You can see why Intel decided to accept ASML’s offer to invest in it – because the difference between the plans of Intel and TSMC on when to start 450mm production, and the plans of ASML on when to produce a 450mm lithographic machine is comical.

TSMC says it intends to start trial production on 450mm wafers in 2013-14 and to be in volume production in 2015-16.

Intel says it will be getting first generation 450mm tools in 2015 and will start making ICs on it. In 2016/2017 second generation 2 tools will be delivering real productivity and Intel will then start upgrading its existing fabs.”

But, before this week’s announcement of the Intel investment in ASML, ASML’s position on 450mm tool development was that 450mm manufacturing will not be introduced until 2018 “or thereabouts”.

ASML’s 2018 is rather significantly later than TSMC’s 2013-14 and Intel’s 2015-16.

Not for the first time, there is a significant miss-match between the aspirations of the chip-makers and the timetables of the tools-makers.

As Samsung and TSMC ponder on whether to join in the investment in ASML, or throw their weight behind alternative lithographic tool-maker Nikon, the world can see the unfolding of the Intel master-plan for world domination.

Always the most pushy proponent for 450mm, Intel can see itself becoming undisputed leader in process technology – both for wafer size and feature size.

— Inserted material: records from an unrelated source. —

Calculations on CoSn [P6₃/mmc] with r²SCAN (remark: the magnetic order is undecided) yield a net magnetization of 0.00 μB/atom.

With HSE06, we obtain for CaZr₂O₅ [Cmcm] a net magnetization of 0.00 μB/atom.

With r²SCAN, we obtain for PrHg3Te [Cmcm] (remark: 4f moments left out) a net magnetization of 0.00 μB/atom.

With HSE06, we obtain for K₄Mg₃ZnP₄ [P-42m] a net magnetization of 0.00 μB/atom.

With HSE06, we obtain for CdSiSb₂ [I-42d] a net magnetization of 0.00 μB/atom.

Calculations on hexagonal FeGe [P6/mmm] with r²SCAN (remark: the magnetic order is undecided) yield a net magnetization of 0.00 μB/atom. In experiments on FeGe (cubic B20, P213), the saturation moment per atom is 0.5 μB.

Calculations on ScZr3C3Br2 [P2/m] with r²SCAN yield a net magnetization of 0.00 μB/atom.

Calculations on RbTi₄TaO₂N₄ [P6₃/mmc] with r2SCAN+rVV10 yield a net magnetization of 0.00 μB/atom.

Calculated properties

Sb2Se2S [R-3m] by the study of doping limits (r2SCAN+rVV10, against HSE06's band edges) => n-type doping limit below the CBM 0.02 eV, Fermi-level limit for hole doping, measured upward from the top of the valence band -0.42 eV, lesser of the p-type doping limit above E_V and the n-type doping limit below E_C -0.42 eV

If it can achieve that, then the most powerful electronics manufacturers in the world will have no choice but to go to Intel for foundry, Intel’s microprocessors will be the only option for every leading performance product from smartphones to servers and Intel will transform from being dominant chip-maker to owning the industry.

Is that a good thing?

I don’t think so.



  1. At Semicon West Conference last week its apparent Intel needs 30% cost savings of 450 mm wafers on 35% of its microprocessor production priced below cost.
    The question is will Intel continue to produce 30% more product than real time demand? Which since Intel time began is the essential element of strategy used to bank the exponential capital requirement of Rock’s Law to pay for continuing along Moore’s Axiom.
    I personally believe Intel will harvest 193i learning at the conference, in a lithography panel including Intel personnel, that directed self assembly is the evolutionary patch Intel can employ to continue 193i toward 14 nm.
    Traditional scaling ended long ago. Now operating in the realm of applied science will Intel wait for the next disruptive lithography innovation to sort out before investing in the new commercial industrial art?
    Intel needs 450 more than they need EUV. In the Semicon Litho panel EBEAM was positioned as the compliment technology to 193i and DSA.
    What Intel may be saying with its ASML investment, to IBM, Global Foundries, Samsung, TSMC, is pony up with us for lithography. And if not 450 mm wafer handling systems first and foremost integrated into our current fabrication line will be used against you.
    Mike Bruzzone
    Camp Marketing

  2. I’m told Nikon hasn’t got a hope of catching up in 450mm, Martijn, but who knows what a collaboration with Canon and a few billion dollars from the industry and the Japanese government could achieve?

  3. that is assuming 450 brings indeed significant cost saving AND will be inserted in the leading edge node.
    I expect the first 450mm tools will not meet the same performance specs as high end 300mm tools at that time.
    Could we see a split between N/N-1 nodes in cheap HVM on 450, and leading edge N+1 node on 300 mm until 450 technology catches up?
    So far haven’t heard any comment from Nikon on 450mm. Even without the Intel boost, it was questionable if Nikon could keep up with ASML in new research (see EUV), what will be their strategy now? Only make dry 450mm tools?